My optimism is rooted not directly in this story per se; supporting one lone skier is a far cry from solving the challenges of the world.   What I am most excited about is the taste that Canadians have had experiencing how powerful it is to be part of a common goal. This is the secret ingredient I had forgotten about regarding national pride: people pulling together, uniting and taking action for a common objective.

In a timely manner, the Canada’s World Initiative, a three year project of intense cross-country dialogue and debate focused on Canada’s role in the World, is currently coming to a conclusion.  Through this dialogue Canadians from all backgrounds and locations have identified that we want to see our country lead by example in five areas:

  1. Fostering innovation
  2. Advancing a green economy
  3. Championing good governance
  4. Promoting human development and gender equality
  5. Embracing diversity

With Canadian pride running at an all time high, many would read that list and suggest those are the things that for which Canadians are renowned. As illustrated in this Canada’s World video, the reality is we have a strong history in these areas but are not currently living up to our reputation. In fact, we have a long way to go in order to meet our expectations.

I’m not trying to rain on anyone’s parade here.  Despite the fact that we’ve fallen short of a number of goals in recent years and we’re not actually living up to the perception that many Canadians have of our current role in the world, the Canada’s World dialogue has shown that the will and desire for change is there.

More importantly, Canada’s World has also identified that coherence, collaboration and community are what it will take to make these goals a reality, and I feel that all three of those received a huge vote of support throughout the 2010 Olympics.  Whether it’s celebrating in the streets after the gold medal hockey game or the vast gathering of people at torch ceremonies across the nation, our communities have come together in ways I have not seen in the past.  The media is saying that the coherence of our nation has never been stronger.  Without collaboration, the games would not have attained the level of success being attributed to them.

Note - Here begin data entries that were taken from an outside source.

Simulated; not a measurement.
{"film": "amorphous Ga–Zn oxide (Ga:Zn = 2:1)", "defect": "two H in an oxygen vacancy", "method": "Plane-wave PAW DFT in VASP 6.6.1, with the potentials In_d, Ga_d_GW, Zn, O and H, at 450 eV, in a periodic amorphous cell of about 72 metal atoms, made self-consistent at the one k-point (¼, ¼, ¼). Each run begins with a rough one in PBEsol, which in a charged cell gives a BRMIX warning, as it starts from neutral atoms. Every run is a single point at a structure that r²SCAN relaxed in our DFT code, in a cell that a learned potential had quenched. A defect's structure is a minimum from a search about one site. It needn't be the lowest there, nor its charge the stable one. The cell has one defect for about 100 O, and a uniform background cancels any charge. Its O are matched to the perfect film's by the least movement, which also names any vacant site, and a distance from the defect is from the nearest of that site and its H. r²SCAN and LAK are meta-GGAs, and HSE06 is a screened hybrid. A shift is a core electron's binding energy, as XPS sees it, less its element's mean in the perfect cell. An initial-state shift has no hole, and is that of the depth of r²SCAN's 1s level, for the metals too. A shift with the hole comes from the cost in total energy of taking an electron from one atom's O 1s, In 3d, Ga 2p or Zn 2p shell and out of the cell, while the valence electrons relax, without spin, and the atoms and the other core electrons are held. That cost less the 1s level's depth is set against its mean over eight O, or two atoms of that metal, drawn at random from the perfect cell, and the difference is added to the initial-state shift. A defect's cell is aligned with the perfect one on the levels of the half of the atoms that lie furthest from the defect. The atoms described are any hydroxyl's O, the nearest metal to any H on metal and, where electrons are trapped, the nearby metal or pair of metals whose spheres gain most s electrons in r²SCAN. Beside an H, those must also match the metals that hold the electrons in our DFT code. In a few per cent of traps, the second metal so chosen holds little of them. If that leaves no O or no metal, the most changed one is added, which is that within 4 Å whose 1s level the defect moves most, up or down. In, Ga and Zn count as bonded to O within 2.65, 2.35 and 2.5 Å, and to H within 2.45, 2.2 and 2.25, and H to O within 1.3.", "film's_making": "The film is modelled by 8 cubic, periodic and stoichiometric cells of 168 atoms, with no surface and no hydrogen of their own. A learned potential cooled each from a melt, at 10 K/ps from 1,900 to 700 K, at no pressure. r²SCAN relaxed the cells to zero pressure, though a cube keeps a shear stress of about 1 GPa, and aged them: it put a vacancy (neutral, and +2) or a proton at each O, or a hydride beside each metal atom, relaxed, undid that and relaxed again, and kept any form that was over 0.04 eV lower with no O–O or metal–metal bond. A wider search can still find lower ones. A sputtered or ALD film isn't made so, and its structure may differ.", "known_errors": "An initial-state shift can have the wrong sign beside a defect: in our first 450 or so defects, r²SCAN's hole added 0.4 to 1.0 eV at a hydroxyl, and took 0.3 to 1.0 eV from a metal with trapped electrons, 0.2 ± 0.1 from a hydride's metal and 0.1 ± 0.2 from an O beside a vacancy. Beside a charged defect that was alone, with no free carriers, the shifts would be roughly 0.2 eV higher for each positive charge and lower for each negative one, which can be 100% of them, and that isn't added. The few drawn atoms leave the zero of the shifts with a hole unsure by about 0.04 eV, or 8% of a shift of 0.5 eV. In five defects' cells, a cutoff of 600 eV or four k-points moved r²SCAN's shifts by at most 0.01 eV, or 2% of their mean size. Between gases, such shifts were within about 5% of those of PySCF with all electrons, though each metal had only two or three gases. No larger cell was tried, and no second code has repeated a film.", "lab_check": "Against hydroxyls' measured O 1s shifts in eight crystalline hydroxides and oxyhydroxides, r²SCAN's were 13% (0.15 eV) off on average, mostly too small, which passes our bar of 25%. LAK's were 11% off, and HSE06's 12%. In amorphous InGaZnO₄, ZnGa₂O₄ and ZnAl₂O₄, seven separations of O 1s from a metal's line, less the same in that metal's own oxide, were 78% (0.19 eV) off in r²SCAN, which misses that bar, though the sources themselves scatter by about 0.3 eV. The shifts of metal–metal bonds in GaSe and InSe had the right sign and were 33% too small, but are too few for a test. No shift at a vacancy or a hydride was checked.", "series": "XPS shifts: pairs of H in oxygen vacancies in amorphous Ga–Zn oxide (Ga:Zn = 2:1)", "cell": {"name": "cell 2, site 156", "atoms_with_no_defect": "Ga48 Zn24 O96", "side_Å": 12.77, "film's_density_g/cm³": 5.08}, "charge": "+2", "hydrogen_is": "one H on metal and a hydroxyl", "metals_about_the_vacant_site_in_the_perfect_film": "Ga3", "atoms_within_4_Å_of_the_defect_or_described_below,_by_their_numbers_in_this_cell,_xyz_in_Å": "the vacant site: 0.35 -0.27 -0.32; H 167: 0.00 0.00 0.00; H 168: 2.36 -2.95 0.58; O 130: 2.53 -2.17 1.13; Ga 5: 1.27 -0.66 0.97; Ga 37: -1.58 -0.78 -0.49; O 159: 2.39 -4.99 0.49; O 150: 2.33 -0.60 -0.87; O 152: -0.36 -2.24 -1.06; Ga 38: 1.18 -1.73 -1.95; Zn 55: 3.31 -3.12 2.76; Zn 70: 4.16 -1.25 0.30; O 139: -0.01 -1.35 2.14; O 122: 2.27 -3.26 -1.98; O 96: -2.53 0.28 0.78; O 79: -0.27 2.19 1.64; Ga 20: 1.83 -4.96 -1.32; Ga 28: 0.96 -5.05 1.81; Zn 56: 0.46 2.86 -0.28; O 147: -2.09 0.04 -2.06; O 94: 4.63 -4.26 2.04; O 92: 1.73 -4.27 3.23; O 76: 1.56 2.09 -1.83; O 125: 2.26 0.56 1.98; Ga 44: -1.88 1.52 2.04; O 131: -1.43 2.72 -0.86; O 137: 5.01 -2.20 -1.09; Ga 16: 2.99 0.92 -1.76; O 123: -0.60 -4.13 1.33; Ga 19: 4.11 -5.71 1.04; O 80: 1.16 -0.77 -3.48; O 100: -2.42 -2.43 0.45; Ga 12: 1.36 2.13 2.47; Ga 39: -1.34 -2.59 2.03; Ga 24: 4.02 -2.81 -2.56; Ga 26: -1.92 1.87 -2.44; O 97: 0.03 -5.19 -1.15; O 91: 5.02 -0.56 1.83; Ga 2: -1.21 -3.88 -0.50; O 99: 2.07 3.09 0.94; O 107: 2.80 -2.12 4.31", "atoms": [{"line": "O 1s of atom 130", "is": "a hydroxyl's O", "neighbours_(and_how_many_O_each_metal_has)": "Ga at 1.98 Å (4 O), Zn at 2.04 Å (4 O), Zn at 2.05 Å (4 O); H at 0.974 Å", "from_the_defect_Å": 0.97, "in_the_perfect_film": "Ga at 1.81 Å (4 O), Zn at 1.91 Å (4 O), Zn at 1.94 Å (4 O)", "moved_from_there_Å": 0.11, "initial-state_shift_in_r²SCAN_eV": 1.43, "of_which_the_change_from_the_perfect_film_eV": 2.04, "shift_with_the_hole_eV": {"r²SCAN": 2.0, "LAK": 2.14, "HSE06": 2.05}}, {"line": "Ga 2p of atom 5", "is": "the nearest metal to an H on metal", "neighbours": "O at 1.87, 1.87, 1.98 and 2.12 Å; H at 1.73 Å; nearest metal Zn at 3.02 Å", "from_the_defect_Å": 1.63, "in_the_perfect_film": "O at 1.81, 1.84, 1.86 and 1.88 Å; nearest metal Zn at 2.99 Å", "moved_from_there_Å": 0.27, "initial-state_shift_in_r²SCAN_eV": 0.97, "of_which_the_change_from_the_perfect_film_eV": 1.17, "shift_with_the_hole_eV": {"r²SCAN": 0.73, "LAK": 0.81, "HSE06": 0.78}}], "other_atoms_within_4_Å": {"columns": "the atom (and its neighbours), its distance from the defect in Å, its initial-state shift in r²SCAN, and the change in that from the perfect film, in eV", "rows": ["Ga 37 (4 O and 1 H, was 5 O) 1.83 0.87 0.57", "O 159 (Ga3) 2.04 0.86 0.45", "O 150 (Ga3Zn, was Ga2Zn) 2.08 0.98 1.30", "O 152 (Ga3) 2.22 0.88 1.01", "Ga 38 (4 O, was 5 O) 2.34 0.77 0.79", "Zn 55 (4 O) 2.39 0.36 0.61", "Zn 70 (4 O) 2.50 0.82 0.92", "O 139 (Ga2Zn) 2.53 0.22 0.14", "O 122 (Ga3) 2.58 1.20 0.78", "O 96 (Ga3) 2.66 0.40 0.13", "O 79 (Ga2Zn) 2.75 -0.03 0.05", "Ga 20 (4 O) 2.80 0.63 0.38", "Ga 28 (4 O) 2.81 -0.01 0.19", "Zn 56 (5 O) 2.91 -0.12 0.04", "O 147 (Ga2Zn) 2.93 0.20 0.20", "O 94 (GaZn2) 3.00 0.33 0.25", "O 92 (Ga2Zn) 3.03 -0.24 0.18", "O 76 (Ga2Zn) 3.05 0.24 0.07", "O 125 (Ga3) 3.06 0.64 0.21", "Ga 44 (4 O) 3.16 0.05 0.03", "O 131 (Ga2Zn) 3.20 0.08 0.03", "O 137 (Ga2Zn) 3.22 0.54 0.38", "Ga 16 (4 O) 3.23 0.35 0.60", "O 123 (Ga3) 3.27 0.73 0.15", "Ga 19 (4 O) 3.30 0.26 0.22", "O 80 (Ga3) 3.30 0.34 0.56", "O 100 (Ga4) 3.46 0.89 0.40", "Ga 12 (4 O) 3.53 0.18 0.11", "Ga 39 (4 O) 3.55 0.73 0.17", "Ga 24 (4 O) 3.55 0.17 0.35", "Ga 26 (4 O) 3.62 -0.17 0.03", "O 97 (Ga3) 3.66 0.60 0.28", "O 91 (GaZn2) 3.79 0.05 0.25", "Ga 2 (5 O) 3.84 0.37 0.43", "O 99 (Ga2Zn2) 3.84 -0.11 0.03", "O 107 (Ga2Zn) 3.85 0.04 0.20"]}, "initial-state_shifts_in_r²SCAN_of_the_cell's_94_O_other_than_a_hydroxyl's": {"mean_change_from_the_perfect_film_of_the_21_within_4_Å_eV": 0.34, "greatest_eV": {"here": 1.2, "at_the_same_sites_in_the_perfect_film": 0.93}, "number_over_+0.8_eV": {"here": 10, "at_the_same_sites_in_the_perfect_film": 3}}, "rough_addition_to_the_shifts_beside_the_defect_if_it_were_alone,_with_no_background_or_free_carriers,_as_a_point_charge_in_the_film's_calculated_static_permittivity_eV": 0.51, "mean_seconds_for_one_hole_on_16_vCPUs,_with_the_last_two_starting_from_r²SCAN's_orbitals": {"the start in PBEsol": 258, "r²SCAN": 302, "LAK": 315, "HSE06": 2466}, "run_times": ["r²SCAN ground state, with core levels and field gradients, in VASP, 2 runs (168 to 169 atoms): 451 to 686 s each on 16 vCPUs (AMD EPYC, Intel Xeon).", "single points with a core hole in r²SCAN, then LAK, then HSE06, in VASP, 2 runs (169 atoms): 2,963 to 3,721 s each on 16 vCPUs (AMD EPYC, Intel Xeon).", "LAK ground state, with core levels and field gradients, in VASP (169 atoms): 882 s on 16 vCPUs (AMD EPYC).", "HSE06 ground state, with core levels and field gradients, in VASP (169 atoms): 2,932 s on 16 vCPUs (Intel Xeon)."]}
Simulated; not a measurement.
{"formula": "BaAg2GeSe2S2", "space_group": "C2", "property": "Seebeck coefficient against doping and temperature", "of": {"carriers": "electrons"}, "method": {"name": "Boltzmann equation at a constant relaxation time, on HSE06's bands with spin–orbit coupling, as our own script fitted them to its levels and r²SCAN's", "program": "The DFT code and BoltzTraP2 26.3.1", "known_error": "In our tests on 16 doped crystals with gaps under 1 eV in r²SCAN, it missed 66 measured coefficients by 20 μV/K in the median, and nine in ten by under 70."}, "notes": ["BoltzTraP2 interpolated the bands from 272 k-points that symmetry leaves distinct, and misses further points near the edges by about 1 meV.", "Each mass is that of one parabolic band with as many electrons and the same conductivity or Seebeck coefficient.", "The values without an axis are for grains of all orientations side by side. In so low a symmetry the axes are the conductivity's principal ones, which are found anew at each doping and temperature.", "While one sign of carrier conducts, the coefficient depends on how the relaxation time changes with energy, and not on its length. The second set of values has scattering in proportion to the density of states, which in doped crystals missed measurements by more, nearly always falling short, and sometimes had the wrong sign.", "Doping only moves the Fermi level in the static crystal's bands, which is crude at 10²¹ per cm³. Phonon drag and polarons are left out, and whether the crystal can be so doped or so heated isn't calculated.", "The remaining notes are on the crystal's structure and ground state.", "r²SCAN+rVV10 puts Cu's and Ag's filled d levels too high, so such a compound's gap is typically 0.6 to 1.1 eV too narrow, and can close."], "caution": "Some of these results are doubtful; see the notes after them.", "structure": {"cell": {"a": 10.664, "b": 6.895, "c": 7.103, "beta": 130.57}, "sites": [["Ag", "4c", 0.1914, 0, 0.6772], ["Ba", "2a", 0, 0.9782, 0], ["Ge", "2b", 0, 0.5046, 0.5], ["Se", "4c", 0.1553, 0.3035, 0.8532], ["S", "4c", 0.1634, 0.6864, 0.4805]], "relaxed_in": "r²SCAN+rVV10", "starting_structure": "a calculated one from the Open Quantum Materials Database"}, "values": {"net_doping_per_cm3": [1e+18, 1e+19, 1e+20, 1e+21], "seebeck_coefficient_microvolt_per_K": {"300 K": [-378, -202, -74, -33], "600 K": [-495, -302, -135, -57], "900 K": [-561, -365, -186, -76]}, "seebeck_coefficient_with_scattering_by_density_of_states_microvolt_per_K": {"300 K": [-274, -113, -41, 29], "600 K": [-403, -216, -79, 31], "900 K": [-474, -280, -113, 21]}, "seebeck_coefficient_by_axis_microvolt_per_K": {"best conducting": {"300 K": [-371, -196, -73, -38], "600 K": [-491, -298, -134, -64], "900 K": [-561, -365, -188, -83]}, "second": {"300 K": [-376, -200, -75, -34], "600 K": [-494, -302, -136, -59], "900 K": [-562, -367, -188, -79]}, "third": {"300 K": [-393, -214, -74, -20], "600 K": [-501, -307, -133, -40], "900 K": [-560, -363, -179, -59]}}, "conductivity_over_relaxation_time_1e18_per_ohm_m_s": {"300 K": [0.097, 0.91, 7.6, 49], "600 K": [0.082, 0.8, 7.2, 46], "900 K": [0.072, 0.72, 6.6, 42]}, "conductivity_over_relaxation_time_by_axis_1e18_per_ohm_m_s": {"best conducting": {"300 K": [0.12, 1.1, 9.1, 63], "600 K": [0.1, 0.99, 8.7, 60], "900 K": [0.088, 0.87, 8.0, 55]}, "second": {"300 K": [0.093, 0.86, 7.2, 48], "600 K": [0.077, 0.76, 6.9, 46], "900 K": [0.069, 0.68, 6.3, 41]}, "third": {"300 K": [0.072, 0.71, 6.5, 35], "600 K": [0.067, 0.66, 6.1, 33], "900 K": [0.06, 0.59, 5.5, 30]}}, "undoped_seebeck_coefficient_microvolt_per_K": {"600 K": -155, "900 K": -92}, "undoped_seebeck_coefficient_with_scattering_by_density_of_states_microvolt_per_K": {"600 K": -100, "900 K": 25}, "undoped_seebeck_coefficient_by_axis_microvolt_per_K": {"best conducting": {"600 K": -158, "900 K": -88}, "second": {"600 K": -3, "900 K": 20}, "third": {"600 K": -374, "900 K": -266}}, "undoped_conductivity_over_relaxation_time_1e18_per_ohm_m_s": {"600 K": 1e-05, "900 K": 0.0013}, "undoped_conductivity_over_relaxation_time_by_axis_1e18_per_ohm_m_s": {"best conducting": {"600 K": 1.3e-05, "900 K": 0.0016}, "second": {"600 K": 1.1e-05, "900 K": 0.0014}, "third": {"600 K": 7.4e-06, "900 K": 0.00095}}, "undoped_carriers_of_each_sign_per_cm3": {"600 K": 73000000000000.0, "900 K": 1e+16}, "fermi_level_above_the_conduction_band_bottom_eV": {"300 K": [-0.04, 0.03, 0.16, 0.5], "600 K": [-0.15, -0.03, 0.14, 0.47], "900 K": [-0.29, -0.11, 0.1, 0.44]}, "conductivity_mass_in_electron_masses": {"300 K": [0.29, 0.31, 0.37, 0.58], "600 K": [0.34, 0.35, 0.39, 0.61], "900 K": [0.39, 0.39, 0.43, 0.67]}, "seebeck_mass_in_electron_masses": {"300 K": [0.41, 0.46, 0.55, 1.1], "600 K": [0.5, 0.52, 0.57, 0.96], "900 K": [0.56, 0.57, 0.61, 0.88]}, "highest_power_factor_over_relaxation_time_1e10_W_per_m_K2_s": {"300 K": 5.2, "600 K": 15, "900 K": 26}, "doping_at_that_power_factor_per_cm3": {"300 K": 1e+21, "600 K": 1e+21, "900 K": 6e+20}, "seebeck_coefficient_at_that_power_factor_microvolt_per_K": {"300 K": -33, "600 K": -57, "900 K": -95}, "with_a_coefficient_of_at_least_100_microvolt_per_K": {"highest_power_factor_over_relaxation_time_1e10_W_per_m_K2_s": {"300 K": 4.6, "600 K": 13, "900 K": 26}, "doping_at_that_power_factor_per_cm3": {"300 K": 4e+19, "600 K": 1e+20, "900 K": 5e+20}, "seebeck_coefficient_at_that_power_factor_microvolt_per_K": {"300 K": -118, "600 K": -128, "900 K": -101}}, "gap_of_these_bands_eV": 1.29}, "ground_state": {"method": "r²SCAN+rVV10", "program": "dft", "energy_above_hull_meV_per_atom": 4, "magnetic_order": "none"}, "notes_on_the_results": {"notes": ["The bands are r²SCAN's, corrected by a fit to HSE06's own levels at 40 k-points. Near the edges the fit misses a point that is left out of it by about 1 meV, on average.", "The bands have a gap of 1.29 eV, against a gap of 0.77 eV in r²SCAN with spin–orbit coupling.", "Within 0.3 eV of their bottom, the conduction bands have minima at Γ (one valley) and at the zone-boundary point k = (1, 0, 0) (one valley, 0.04 eV higher). Here k is in the reciprocal axes of the conventional cell. Valleys with a barrier of under 15 meV between them count as one.", "The undoped values hang on the gap, and the coefficient above all on the assumption that electrons and holes have the same relaxation time. At 900 K the two sets disagree even in its sign, so the bands alone don't settle it. At 600 and 900 K they hold only for a perfect crystal, since a real one's defects can outnumber so few carriers. At 600 K the coefficient can be tens of μV/K off, since the sums count no state over 18 kT from the Fermi level. At 300 K the gap is too wide for the sums to give them.", "The highest power factor is sought among the dopings of 10¹⁷ to 10²¹ per cm³ that give the coefficient the carriers' own sign, and leave the Fermi level within 0.5 eV of the gap. At 300 and 600 K it is still rising at one of those limits. At 300, 600 and 900 K its coefficient is under 100 μV/K in size, so the carriers' own conduction of heat would leave a poor thermoelectric."]}, "run_times": {"this_property": ["r²SCAN single point, 2 runs (8 atoms): 13 s (60 k-points) and 30 s (192 k-points) on 4 vCPUs (AMD EPYC).", "r²SCAN single point with band energies (8 atoms, 5×5×5 k-mesh, bands at 164 k-points): 19 s on 16 vCPUs (AMD EPYC).", "r²SCAN single point with band energies (8 atoms, 5×5×5 k-mesh, bands at 10 k-points): 20 s on 4 vCPUs (AMD EPYC).", "r²SCAN+SOC single point with band energies, 8 runs (8 atoms, 100 k-points): from 17 s (bands at 20 k-points) to 27 s (bands at 5 k-points) on 16 vCPUs, summing to 3.0 min.", "Gaussian-process model of a hybrid's correction to the bands, 3 runs: 1 s each on 4 vCPUs (AMD EPYC), summing to 3 s.", "HSE06+SOC single point with band energies, 2 runs (8 atoms, 3×3×3 k-mesh, light settings): 2.7 min (bands at 12 k-points) and 5.7 min (bands at 18 k-points) on 16 vCPUs (Intel Xeon).", "BoltzTraP2, band interpolation and Boltzmann transport (8 atoms, 6 bands, 272 irreducible k-points): 15 s on 4 vCPUs (AMD EPYC).", "BoltzTraP2, band interpolation and search for valleys (8 atoms, 6 bands, 272 irreducible k-points): 13 s on 4 vCPUs (AMD EPYC).", "Together these used 3.2 vCPU-hours."]}}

spin–orbit coupling, which nothing else has, and a glass's lie in the tails of its bands. Against 10 measured activation energies of H₂'s reaction with dangling bonds and of the H's loss, with zero-point terms, HSE06 was 0.35 eV off on average (16% of their size). That missed our marks, but beat predicting no change between like cases. The others' mean misses were: HISS 0.36 eV (17%), r²SCAN 0.39 eV (18%). At the Si and Ge of a channel, its barriers counted from H₂ in the gas were on average 0.33 eV too low (21%), and its energies to free an H atom 0.48 eV too high (18%). Those are all in Si, SiGe, SiC or SiO₂, and no other material's, passivant's or step's energy was checked. r²SCAN's anharmonic X–H stretches were on average 2.2% from 12 measured ones, some of them on free surfaces. That missed our marks, but beat predicting no change between like cases. Against 10 measured levels of dangling bonds at Si and SiC under SiO₂, HSE06 was 0.58 eV off on average (28% of the gap). That failed our check, as it did no better between like cases than predicting no change. On Si its +1/0 levels were on average 0.31 eV too low (28%), and its 0/−1 levels 0.13 eV too high (12%). On SiC those of a C adatom over a second-layer C, which may not be the measured centre, were 2.01 eV too high (62%). Against 46 measured levels of main-group defects in bulk crystals, placed in the middle of such stacks' channels, HSE06 gave a value for 43, and was 0.13 eV off on average (7% of the gap). That missed our marks, but beat predicting no change between like cases. Against 24 measured levels of transition metals placed likewise, HSE06 was 0.18 eV off on average (13% of the gap). That passed our check. Against 9 measured levels in insulators, which are less surely assigned, HSE06 gave a value for 7, and was 0.54 eV off on average (8% of the insulator's calculated gap), mostly too low. That missed our marks, but beat predicting no change between like cases. Against 36 measured valence offsets at insulators, HSE06 was 0.73 eV off on average (36% of their size), mostly too low. That missed our marks, but beat predicting no change between like cases. HSE06's isotropic hyperfine couplings were a median of 22% from 9 measured ones. That missed our marks, but beat predicting no change between like cases. For amorphous Al₂O₃ on amorphous InGaZnO₄, the HSE06 barrier for holes from amorphous InGaZnO₄ into amorphous Al₂O₃, as a mean over its interfaces, is 1.21 eV (127%) under one laboratory's measurement, and has the opposite sign, so which side's band edge is the higher is probably wrong here."}], "members": [{"member": "25%: a vacancy of O, with amorphous InGa₃Zn₂O₈", "note": "In HSE06 these two charges are never the lowest together. With the passivant: In HSE06 the search found a lower electronic state for charge +3, whose energy is given without a relaxation of its own. With the passivant: In HSE06 these atoms have left their sites in the clean stack, by up to 2.0 Å: in charge +4 and +3, Ga32 and O256; in charge +2, O256. The energies and levels of such a charge include that rearrangement. With the passivant: In charge +3 the atoms ended in different forms in HSE06 and r²SCAN, so part of their difference is one of structure. With the passivant: In HSE06's charge +4 and +3 the stack has rebonded well beyond the defect, and an atom over 5 Å away has moved by over 1 Å. Its energy and levels include that rearrangement. With the passivant: The search stops at charge +4, though in HSE06 that could still lose an electron at the defect. So +5 or a further charge may be lower over much or all of the range in which +4 is given as the lowest, and the energies there may be a metastable state's.", "HSE06": 2.34, "HISS": 3.01, "TASK": 1.49, "r²SCAN": 1.5}, {"member": "50%: a vacancy of O, with amorphous InGaZnO₄", "note": "With the passivant: In HSE06 these atoms have left their sites in the clean stack, by up to 1.9 Å: in charge +3 and +2, N271. The energies and levels of such a charge include that rearrangement. With the passivant: In HSE06 the far atoms' potential fits the model of charge +3 and +2 poorly, so its correction is less sure.", "HSE06": 2.26, "HISS": 2.91, "TASK": 1.62, "r²SCAN": 1.52}, {"member": "75%: a vacancy of O, with amorphous In₃GaZn₂O₈", "note": "Bare: In charge +2 the atoms ended in different forms in HSE06 and r²SCAN, so part of their difference is one of structure. With the passivant: In HSE06 these atoms have left their sites in the clean stack, by up to 1.7 Å: in charge +3 and +2, O121. The energies and levels of such a charge include that rearrangement. With the passivant: In charge +2 the atoms ended in different forms in HSE06 and r²SCAN, so part of their difference is one of structure.", "HSE06": 1.72, "HISS": 2.33, "TASK": 1.01, "r²SCAN": 0.97}], "agreement": {"margin": 0.05, "all methods": {"on_each_member's_sign": {"agree": 3, "disagree": 0}, "on_each_pair's_order": {"agree": 2, "disagree": 1}}, "HISS against HSE06": {"on_each_member's_sign": {"agree": 3, "disagree": 0}, "on_each_pair's_order": {"agree": 3, "disagree": 0}, "mean_difference": 0.643, "mean_absolute_difference_as_percent_of_the_mean_size": 30.5, "mean_absolute_difference_in_changes_between_members_as_percent_of_their_mean_size": 9.7}, "TASK against HSE06": {"on_each_member's_sign": {"agree": 3, "disagree": 0}, "on_each_pair's_order": {"agree": 2, "disagree": 1}, "mean_difference": -0.733, "mean_absolute_difference_as_percent_of_the_mean_size": 34.8, "mean_absolute_difference_in_changes_between_members_as_percent_of_their_mean_size": 33.9}, "r²SCAN against HSE06": {"on_each_member's_sign": {"agree": 3, "disagree": 0}, "on_each_pair's_order": {"agree": 2, "disagree": 0, "too_close_to_tell": 1}, "mean_difference": -0.777, "mean_absolute_difference_as_percent_of_the_mean_size": 36.9, "mean_absolute_difference_in_changes_between_members_as_percent_of_their_mean_size": 16.1}}}]}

Based on this experience, my hope is that the spirit of the Games witnessed over the past 17 days doesn’t end with the closing ceremonies.  Let’s not just unite in being Canadian, but in the role Canada can play in the World.   I hope this new sense of collectivism and collaboration ignites action to make the changes we, as Canadians, want to see for our country and our global community.   Now’s the time Canada!  Let’s not make the 2010 Winter Games just our legacy, but the starting point for things to come.